I showed up to FFC on my first day ready to weld, only to find that I’d be running sheets of stainless through a machine to flatten them. Considering how, up to then, FFC hadn’t mentioned any duties outside of welding, this was a bit of a red flag. But I did it. The next day was the same deal. So I mentioned something to the supervisor. He kind of blew me off and said I would be welding soon.

OK.

I started talking with some co-workers. One of the dudes was welding, and I told him about my concerns. He told me he was sold the same deal, saying, “I was here two months before I even touched a welder!”

My heart sunk.

The more I talked to the crew around FFC, the more I heard the same shit. The boss told them it would pay well, that they’d be doing all clean, skilled TIG welding. But when they showed up for work, they were given nothing more than grunt work. And the supposed “old-timers” had only been there months. It turns out the company had gone through and wiped out a bunch of tenured, higher- paid workers and started hiring new people to start at the bottom. When I asked management about this, they said they fired them because “drug use was rampant.”

OK.

Now I was pissed. Continued conversations didn’t alleviate the anger. Every worker I talked to applied for and was hired for something completely different from what they ended up doing. They’d all been made promises right up until they accepted the job, at which point a switch flipped by management in how they were treated. The work was nasty, dirty, and demanding. On top of that, there was little to no welding.

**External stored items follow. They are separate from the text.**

According to AM05, palladium monotelluride (PdTe) (#216) has a mean density of states in a window of roughly ±0.2 eV centred on EF of 0.824 states/eV per atom.

At the DFT-PBEsol level, α-magnesium pyrovanadate (#14) (-1% uniaxial strain along [010]) shows an elastic strain energy of 0.493 meV/atom and a tension-positive uniaxial stress of -1.344 GPa.

At the DFT-PBEsol level, Ba2CdSe2F2 (P-4m2) shows an elastic constant C13 of 38.69 GPa, an elastic constant C33 of 61.24 GPa, an elastic constant C44 of 31.41 GPa, an optical transition energy (median) of 5.438 eV, a Poisson's ratio (Hill) of 0.287 and a longitudinal wave velocity of the polycrystalline aggregate of 3.817 km s⁻¹.

At the DFT-r2SCAN level, Pb9Sn2Si5 (#160) (remark: doubtful) shows a mean density of states in a window of roughly ±0.4 eV centred on EF of 0.452 states/eV per atom.

Experiment gives unstrained Y2Mo2O7 (Fd-3m) a volume of 12.17 Å³/atom (diffraction). According to DFT-PBEsol, Y2Mo2O7 (Fd-3m) (+1% biaxial strain in the (001) plane) has a volume of 12.2 Å3/atom.

According to DFT-PBEsol, MnFe3Co3Pt (Pmm2) (+0.8% biaxial strain in the (010) plane) has a volume of 11.7 Å3/atom.

At the DFT-r2SCAN level, Ca2PbBiO6 (R3) shows an optical reflectance for 589 nm light of 16.47 %, a n(193 nm) of 1.923 and an imaginary refractive index (193 nm) of 0.256.

According to DFT-PBEsol, PbCu2O3 (Pmmn) has a D_calc of 7.642 g/cm3, an average nearest-neighbor distance ⟨dNN⟩ of 1.962 angstrom, a lattice constant a of 3.954 angstrom, a b of 11.08 angstrom, a unit-cell edge length c of 3.793 angstrom and an average nearest-neighbor distance at the 8-coordinate Pb site of 2.731 angstrom.

According to SG4, AgCuPdSn (Pmmm) has a lowest optical-branch frequency at the BZ center (negative for an imaginary mode) of 67.94 cm⁻¹.

At the LAK level, Co2LaB2 (#139) (+1.5% uniaxial strain along [001]) shows a mean density of states in a window of roughly ±0.2 eV centred on EF of 0.418 states/eV per atom.

According to PET-OMat-S (machine-learned potential), PtFe7 (#47) (on the lattice of Fe7Ni) has a Voigt–Reuss–Hill shear modulus of 85.02 GPa, an E_Hill of 117.3 GPa, a Poisson's ratio (Hill) of -0.310, a longitudinal wave velocity of the polycrystalline aggregate of 3.607 km s⁻¹, a polycrystalline transverse sound velocity of 2.837 km s⁻¹ and a Debye temperature ΘD from the average sound velocity of 398.2 K.

At the rev-vdW-DF2 level, GeSbTe3 (#11) (+1.5% shear strain between [010] and [100]) shows an elastic strain energy of 0.210 meV/atom and a shear stress τ of 0.157 GPa.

I asked my co-workers why they stayed with the company. I mean, the pay wasn’t what they were told, and the job wasn’t what they were told. So why didn’t they walk off?

The answer was infuriating: They couldn’t leave.

FFC mainly hired workers who were on unemployment, collecting and depending on UE checks. They knew the worker gave up those benefits when they accepted a job, any job. The worker couldn’t collect unemployment if they quit, no matter the reason. And the job market wasn’t exactly on fire in Detroit in 2010. So once the worker was hired, they were trapped.

However, FFC didn’t realize that yours truly was not collecting UE in the first place. Homie don’t play that.

By my third day I’d already discussed a few of my concerns with management and, shocker, they didn’t care. Ironically, I had been given a welding job that morning, but by then my mind was pretty much made up. Before lunch I walked up to the boss’s office

.

“You lied about the job.” He tried to interrupt, but I continued, “Naw, man. You’ve lied to a bunch of these guys about their jobs and their pay. I don’t need any of this shit. I’m out.” And I turned around and left. I said peace to the cats on the floor on my way out.

The only thing missing from that moment was Johnny Paycheck’s “Take This Job and Shove It” playing in the background:

Well that foreman, he's a regular dog. The line boss, he's a fool. Got a brand new flattop haircut. Lord, he thinks he's cool. One of these days I'm gonna' blow my top. And that sucker, he's gonna' pay. Lord I can't wait to see their faces. When I get the nerve to say...Take this job and shove it. I ain't working here no more

Coincidentally, one of the dudes that worked there was a friend of a friend. We didn’t know it at the time, but at some point, years later, the mutual friendship popped up through Facebook and he said to me, “Dude! You’re the guy that told them to f#%^ off, dropped the mic, and walked out! We still talk about that!”

Fortunately for him, after being forced to stick it out with FFC, they started treating him a little better. He became a superintendent on projects and made a little bit more money.

It wasn’t long after the “mic drop” that GDLS called my number and I was officially brought in as a driver/mechanic, which is what I’m still doing 10 years later.